→ What you have to do
Check each statement against the text about Bednorz below, answering yes or no and quoting the exact words that decide it.
1. Bednorz was the oldest child in his family.
2. The Nobel Prize in Physics went to Bednorz and Müller in 1987.
3. When Bednorz enrolled at the University of Münster, it was to study chemistry.

→ Text block

------------------------------

Johannes “Georg” Bednorz was a fresh-faced earth sciences student in 1972 when he spent three months working at IBM’s research laboratory in Zurich. The summer break from undergraduate studies turned out to be an important inflection point. It’s when he met Alex Müller. A decade later, the two men would begin collaborating on pioneering materials research that continues to shape our modern world.
Together they made seminal advancements in the study of high-temperature superconductors, often referred to as HTS, discovering materials with the ability to radically improve the power and efficiency of electrical transmission. Their work opened the door to numerous commercial applications — from magnetic resonance imaging (MRI) and high-speed rail to lighter, smaller wind turbines and more efficient smart energy grids.
The duo’s research garnered them the Nobel Prize in Physics in 1987.
Bednorz was born in Neuenkirchen in North Rhine-Westphalia, Germany, in 1950, the youngest of four children. He was raised by Anton Bednorz, an elementary school teacher, and Elisabeth, a piano teacher, both of whom had fled Central Europe during World War II. Bednorz recollected on his upbringing in his autobiography, which was published in the Nobel Lectures: “My parents, originating in Silesia, had lost sight of each other during the turbulences of World War II, when my sister and two brothers had to leave home and were moved westwards. I was a latecomer, completing our family after its joyous reunion in 1949.”
Bednorz’s parents nudged their son to pursue classical music, but he harbored a greater passion for motorcycle and automobile mechanics. In high school, he developed an interest in natural sciences, primarily chemistry, but his mentors also encouraged him to appreciate the humanities. “At school,” he noted, “it was our teacher of arts who cultivated that practical sense and helped to develop creativity and team spirit within the class community, inspiring us to theater and artistic performance even outside school hours.”
Bednorz enrolled at the University of Münster in 1968 to study chemistry but shifted to crystallography, a subfield of mineralogy that blends chemistry and physics. His teachers arranged his summer internship at IBM in 1972, which led to subsequent periods with the company during graduate studies. “I soon was impressed by the freedom even I as a student was given to work on my own, learning from mistakes and thus losing the fear of approaching new problems in my own way,” he wrote. His future wife, Mechthild Wennemer, joined him in a move to Zurich, where they both pursued their doctorates. “Since then,” he said, “she has acted as a stabilizing element in my life and is the best adviser for all decisions I make, sharing the ups and downs in an unselfish way.”

------------------------------

→ Extracted material
Simulation summary

- In11 Mg2 N18 Sn2 Y3 (#143), temperature: 300, grain: 50: Boltzmann equation in PET-MAD, on a structure that the potential relaxed and DFT didn't mean lattice thermal conductivity κL at 300 K (BTE, machine learning potential) 16.72 W/mK, lattice contribution to the thermal conductivity at 300 K, maximum over all directions (Boltzmann transport, machine-learnt potential) 17.03 W/mK, smallest principal value of the MLIP-based BTE lattice thermal conductivity tensor at 300 K 16.09 W/mK, anisotropy factor κ_lat(max)/κ_lat(min) at T = 300 K from the BTE with MLIP force constants 1.06, average lattice thermal conductivity without isotope scattering at 300 K from the Boltzmann transport equation with a machine-learned interatomic potential 16.88 W/mK, avg. phonon linewidth/frequency (300 K, BTE, ML potential) 0.60 %
- Al1 Lu1 O3 (#62), temperature: 300: Boltzmann equation in PET-MAD, on a structure that the potential relaxed and DFT didn't mean lattice thermal conductivity κL at 300 K (BTE, machine learning potential) 10.34 W/mK, lattice contribution to the thermal conductivity at 300 K, maximum over all directions (Boltzmann transport, machine-learnt potential) 11.33 W/mK, smallest principal value of the MLIP-based BTE lattice thermal conductivity tensor at 300 K 9.30 W/mK, anisotropy factor κ_lat(max)/κ_lat(min) at T = 300 K from the BTE with MLIP force constants 1.22, average lattice thermal conductivity without isotope scattering at 300 K from the Boltzmann transport equation with a machine-learned interatomic potential 10.34 W/mK, avg. phonon linewidth/frequency (300 K, BTE, ML potential) 1.45 % [experiment: thermal conductivity = 11 W/(m K) (perovskite, single crystal, undoped, approximate literature average)]
- Ga2 In1 N3 (#44), temperature: 300: Boltzmann equation in PET-MAD, on a structure that the potential relaxed and DFT didn't mean lattice thermal conductivity κL at 300 K (BTE, machine learning potential) 77.13 W/mK, lattice contribution to the thermal conductivity at 300 K, maximum over all directions (Boltzmann transport, machine-learnt potential) 95.09 W/mK, smallest principal value of the MLIP-based BTE lattice thermal conductivity tensor at 300 K 65.17 W/mK, anisotropy factor κ_lat(max)/κ_lat(min) at T = 300 K from the BTE with MLIP force constants 1.46, average lattice thermal conductivity without isotope scattering at 300 K from the Boltzmann transport equation with a machine-learned interatomic potential 84.07 W/mK, avg. phonon linewidth/frequency (300 K, BTE, ML potential) 0.24 %
- Mg1 O12 W6 (#146), temperature: 300: Boltzmann equation in PET-MAD, on a structure that the potential relaxed and DFT didn't mean lattice thermal conductivity κL at 300 K (BTE, machine learning potential) 9.42 W/mK, lattice contribution to the thermal conductivity at 300 K, maximum over all directions (Boltzmann transport, machine-learnt potential) 13.90 W/mK, smallest principal value of the MLIP-based BTE lattice thermal conductivity tensor at 300 K 7.17 W/mK, anisotropy factor κ_lat(max)/κ_lat(min) at T = 300 K from the BTE with MLIP force constants 1.94, average lattice thermal conductivity without isotope scattering at 300 K from the Boltzmann transport equation with a machine-learned interatomic potential 9.45 W/mK, avg. phonon linewidth/frequency (300 K, BTE, ML potential) 1.39 %
- Fe1 K1 O4 Pt1 (#11), temperature: 300: Boltzmann equation in PET-OMat, on a structure that the potential relaxed and DFT didn't mean lattice thermal conductivity κL at 300 K (BTE, machine learning potential) 5.66 W/mK, lattice contribution to the thermal conductivity at 300 K, maximum over all directions (Boltzmann transport, machine-learnt potential) 10.50 W/mK, smallest principal value of the MLIP-based BTE lattice thermal conductivity tensor at 300 K 1.64 W/mK, anisotropy factor κ_lat(max)/κ_lat(min) at T = 300 K from the BTE with MLIP force constants 6.41, average lattice thermal conductivity without isotope scattering at 300 K from the Boltzmann transport equation with a machine-learned interatomic potential 5.70 W/mK, avg. phonon linewidth/frequency (300 K, BTE, ML potential) 1.77 %
- CuAl2Si2As5 (C2), temperature: 300: Boltzmann equation in PET-MAD, on a structure that the potential relaxed and DFT didn't mean lattice thermal conductivity κL at 300 K (BTE, machine learning potential) 21.21 W/mK, lattice contribution to the thermal conductivity at 300 K, maximum over all directions (Boltzmann transport, machine-learnt potential) 22.01 W/mK, smallest principal value of the MLIP-based BTE lattice thermal conductivity tensor at 300 K 20.06 W/mK, anisotropy factor κ_lat(max)/κ_lat(min) at T = 300 K from the BTE with MLIP force constants 1.10, average lattice thermal conductivity without isotope scattering at 300 K from the Boltzmann transport equation with a machine-learned interatomic potential 21.39 W/mK, avg. phonon linewidth/frequency (300 K, BTE, ML potential) 0.60 %
- Ba3 Ga1 N3 (#62), temperature: 300: Boltzmann equation in PET-MAD, on a structure that the potential relaxed and DFT didn't mean lattice thermal conductivity κL at 300 K (BTE, machine learning potential) 1.40 W/mK, lattice contribution to the thermal conductivity at 300 K, maximum over all directions (Boltzmann transport, machine-learnt potential) 1.83 W/mK, smallest principal value of the MLIP-based BTE lattice thermal conductivity tensor at 300 K 1.14 W/mK, anisotropy factor κ_lat(max)/κ_lat(min) at T = 300 K from the BTE with MLIP force constants 1.61, average lattice thermal conductivity without isotope scattering at 300 K from the Boltzmann transport equation with a machine-learned interatomic potential 1.40 W/mK, avg. phonon linewidth/frequency (300 K, BTE, ML potential) 4.48 %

------------------------------

→ Result
1. No: "the youngest of four children"
2. Yes: "The duo’s research garnered them the Nobel Prize in Physics in 1987."
3. Yes: "Bednorz enrolled at the University of Münster in 1968 to study chemistry"